- **Prompt**
Write the data out verbatim.

- **Record set**

Simulation summary

Task: estimate the r²SCAN result for tetragonal Pt2TaW(112) (space group I-4m2, No. 119).
Answer: work function 4.96 eV

Q: What does r2SCAN+rVV10 give for RaSe3S4 (space group P3)?
A: The formation energy is -0.55 eV/atom.

Q: What does r²SCAN give for orthorhombic AlNbPt(021) (space group Cmcm, No. 63)?
A: The surface energy is 2.27 J/m2.

Q: What does r²SCAN give for UZr2C3 (space group P-3m1)?
A: The formation energy is -0.76 eV/atom.

Q: What does GGA-PBEsol give for hexagonal PtSn?
A: The bulk modulus is 148 GPa.

Task: estimate the r²SCAN result for Fe4Co (space group I4/mmm).
Answer: mean energy of a set of vacancies 2.11 eV

Task: estimate the r²SCAN result for WMn3B4 (space group Pm).
Answer: shear modulus 188 GPa and Young's modulus 452 GPa

Q: What does GGA-PBEsol give for NaTi3Ru2IrAlBi (space group I-4m2)?
A: The volume is 17.7 Å³/atom.

Q: What does DD-r2SCANH with spin-orbit coupling give for BaMgTe2 (space group R-3m)?
A: The excess of the least direct gap over the band gap by DD-r2SCANH is 0.64 eV.

Q: What does r²SCAN give for tetragonal ordered Zr0.8Ti0.2N (space group I4/m, No. 87)?
A: The bulk modulus is 263 GPa.

Task: estimate the HSE06 result for Li3BiZn2O6 (space group C2/m).
Answer: net magnetic moment 0.00 μB/atom

Task: estimate the r2SCAN+rVV10 result for rhombohedral Cl6Cu2Re (space group R-3, No. 148).
Answer: shear modulus 12 GPa and Young's modulus 31 GPa

Q: What does r2SCANh give for tetragonal B2BeO4 (space group I-4, No. 82)?
A: The computed least direct gap is 8.90 eV, the density is 3.27 g/cm³ and the energy above competing phases is 63 meV/atom.

Task: estimate the r2SCAN+U, scaled to measurement result for tetragonal MgO6Sr2Te.
Answer: energy of Mn²⁺'s emission from r2SCAN+U 1.99 eV

Task: estimate the r²SCAN result for Ba4Sc2Hf2O11 (space group Ima2).
Answer: density 6.61 g/cm³, energy above competing phases 42 meV/atom and cohesive energy 6.68 eV/atom

Q: What does r²SCAN give for orthorhombic Ir2K6O9 (space group Pmmn, No. 59)?
A: The volume is 17.6 Å³/atom.

Task: estimate the r2SCAN+rVV10 result for the (10-1) surface of Cs2AuH2 (space group P21/m).
Answer: surface energy 0.21 J/m2

Q: What does r2SCAN+D4 give for monoclinic Ge2H2Si5 (space group Cm, No. 8)?
A: The bulk modulus is 24 GPa.

Q: What does r2SCAN+rVV10 give for monoclinic N4O4 (space group P21/c, No. 14)?
A: The shear modulus is 3 GPa and the Young's modulus is 7 GPa.

Q: What does the study of doping limits (r2SCAN, against HSE06's band edges) give for rhombohedral ordered RuGe0.75Si0.25 (space group R3, No. 146)?
A: The p-type doping limit above the valence-band top is -1.19 eV and the n-type doping limit below the conduction-band bottom is -0.03 eV.

Task: estimate the r2SCAN+rVV10 result for the (131) surface of BiMnSbS4 (space group Cmc21).
Answer: surface energy 0.49 J/m2

Task: estimate the r2SCAN+D4 result for hexagonal Bi2P3Ta4 (space group P63/mmc, No. 194).
Answer: density 11.63 g/cm³, energy above competing phases 151 meV/atom and states at Fermi level 0.40 per eV per atom

Task: estimate the r²SCAN result for monoclinic ordered In0.5Ga1.5O3 (space group Cm, No. 8).
Answer: hole self-trapping energy 0.67 eV and depth of the self-trapped hole's level 1.74 eV

Task: estimate the r²SCAN result for triclinic AsCu2Li4S8Sb(010) (space group P1, No. 1).
Answer: surface energy 0.25 J/m2

Q: What does r²SCAN give for monoclinic CuN21Ti27 (space group Cm, No. 8)?
A: The volume is 10.6 Å³/atom.

Q: What does r²SCAN give for cubic Cd3Ge3O12Sc2 (space group Ia-3d, No. 230)?
A: The volume is 12.1 Å³/atom.
Experimentally, it has a volume of 12.08 Å³/atom (diffraction).

Q: What does r2SCANh give for monoclinic Ag23As7BGaS32 (space group Cm, No. 8)?
A: The volume is 22.0 Å³/atom.

Q: What does r²SCAN give for rhombohedral Ba3Lu4O9(10-17) (space group R3, No. 146)?
A: The surface energy is 1.11 J/m2.

Task: estimate the r²SCAN result for trigonal HfNSc3 (space group P3m1, No. 156).
Answer: density 5.64 g/cm³, energy above competing phases 68 meV/atom, cohesive energy 5.46 eV/atom and states at Fermi level 0.52 per eV per atom

Q: What does r²SCAN give for monoclinic Cu2Ir13O30 (space group Pm, No. 6)?
A: The bulk modulus is 159 GPa.

Q: What does r²SCAN give for orthorhombic CaLaPd2 (space group Pmc21, No. 26)?
A: The shear modulus is 22 GPa and the Young's modulus is 59 GPa.

Q: What does r²SCAN give for monoclinic La3Pd4Zn7(001) (space group C2/m, No. 12)?
A: The work function is 3.72 eV.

- **Task output**
Simulation summary

Task: estimate the r²SCAN result for tetragonal Pt2TaW(112) (space group I-4m2, No. 119).
Answer: work function 4.96 eV

Q: What does r2SCAN+rVV10 give for RaSe3S4 (space group P3)?
A: The formation energy is -0.55 eV/atom.

Q: What does r²SCAN give for orthorhombic AlNbPt(021) (space group Cmcm, No. 63)?
A: The surface energy is 2.27 J/m2.

Q: What does r²SCAN give for UZr2C3 (space group P-3m1)?
A: The formation energy is -0.76 eV/atom.

Q: What does GGA-PBEsol give for hexagonal PtSn?
A: The bulk modulus is 148 GPa.

Task: estimate the r²SCAN result for Fe4Co (space group I4/mmm).
Answer: mean energy of a set of vacancies 2.11 eV

Task: estimate the r²SCAN result for WMn3B4 (space group Pm).
Answer: shear modulus 188 GPa and Young's modulus 452 GPa

Q: What does GGA-PBEsol give for NaTi3Ru2IrAlBi (space group I-4m2)?
A: The volume is 17.7 Å³/atom.

Q: What does DD-r2SCANH with spin-orbit coupling give for BaMgTe2 (space group R-3m)?
A: The excess of the least direct gap over the band gap by DD-r2SCANH is 0.64 eV.

Q: What does r²SCAN give for tetragonal ordered Zr0.8Ti0.2N (space group I4/m, No. 87)?
A: The bulk modulus is 263 GPa.

Task: estimate the HSE06 result for Li3BiZn2O6 (space group C2/m).
Answer: net magnetic moment 0.00 μB/atom

Task: estimate the r2SCAN+rVV10 result for rhombohedral Cl6Cu2Re (space group R-3, No. 148).
Answer: shear modulus 12 GPa and Young's modulus 31 GPa

Q: What does r2SCANh give for tetragonal B2BeO4 (space group I-4, No. 82)?
A: The computed least direct gap is 8.90 eV, the density is 3.27 g/cm³ and the energy above competing phases is 63 meV/atom.

Task: estimate the r2SCAN+U, scaled to measurement result for tetragonal MgO6Sr2Te.
Answer: energy of Mn²⁺'s emission from r2SCAN+U 1.99 eV

Task: estimate the r²SCAN result for Ba4Sc2Hf2O11 (space group Ima2).
Answer: density 6.61 g/cm³, energy above competing phases 42 meV/atom and cohesive energy 6.68 eV/atom

Q: What does r²SCAN give for orthorhombic Ir2K6O9 (space group Pmmn, No. 59)?
A: The volume is 17.6 Å³/atom.

Task: estimate the r2SCAN+rVV10 result for the (10-1) surface of Cs2AuH2 (space group P21/m).
Answer: surface energy 0.21 J/m2

Q: What does r2SCAN+D4 give for monoclinic Ge2H2Si5 (space group Cm, No. 8)?
A: The bulk modulus is 24 GPa.

Q: What does r2SCAN+rVV10 give for monoclinic N4O4 (space group P21/c, No. 14)?
A: The shear modulus is 3 GPa and the Young's modulus is 7 GPa.

Q: What does the study of doping limits (r2SCAN, against HSE06's band edges) give for rhombohedral ordered RuGe0.75Si0.25 (space group R3, No. 146)?
A: The p-type doping limit above the valence-band top is -1.19 eV and the n-type doping limit below the conduction-band bottom is -0.03 eV.

Task: estimate the r2SCAN+rVV10 result for the (131) surface of BiMnSbS4 (space group Cmc21).
Answer: surface energy 0.49 J/m2

Task: estimate the r2SCAN+D4 result for hexagonal Bi2P3Ta4 (space group P63/mmc, No. 194).
Answer: density 11.63 g/cm³, energy above competing phases 151 meV/atom and states at Fermi level 0.40 per eV per atom

Task: estimate the r²SCAN result for monoclinic ordered In0.5Ga1.5O3 (space group Cm, No. 8).
Answer: hole self-trapping energy 0.67 eV and depth of the self-trapped hole's level 1.74 eV

Task: estimate the r²SCAN result for triclinic AsCu2Li4S8Sb(010) (space group P1, No. 1).
Answer: surface energy 0.25 J/m2

Q: What does r²SCAN give for monoclinic CuN21Ti27 (space group Cm, No. 8)?
A: The volume is 10.6 Å³/atom.

Q: What does r²SCAN give for cubic Cd3Ge3O12Sc2 (space group Ia-3d, No. 230)?
A: The volume is 12.1 Å³/atom.
Experimentally, it has a volume of 12.08 Å³/atom (diffraction).

Q: What does r2SCANh give for monoclinic Ag23As7BGaS32 (space group Cm, No. 8)?
A: The volume is 22.0 Å³/atom.

Q: What does r²SCAN give for rhombohedral Ba3Lu4O9(10-17) (space group R3, No. 146)?
A: The surface energy is 1.11 J/m2.

Task: estimate the r²SCAN result for trigonal HfNSc3 (space group P3m1, No. 156).
Answer: density 5.64 g/cm³, energy above competing phases 68 meV/atom, cohesive energy 5.46 eV/atom and states at Fermi level 0.52 per eV per atom

Q: What does r²SCAN give for monoclinic Cu2Ir13O30 (space group Pm, No. 6)?
A: The bulk modulus is 159 GPa.

Q: What does r²SCAN give for orthorhombic CaLaPd2 (space group Pmc21, No. 26)?
A: The shear modulus is 22 GPa and the Young's modulus is 59 GPa.

Q: What does r²SCAN give for monoclinic La3Pd4Zn7(001) (space group C2/m, No. 12)?
A: The work function is 3.72 eV.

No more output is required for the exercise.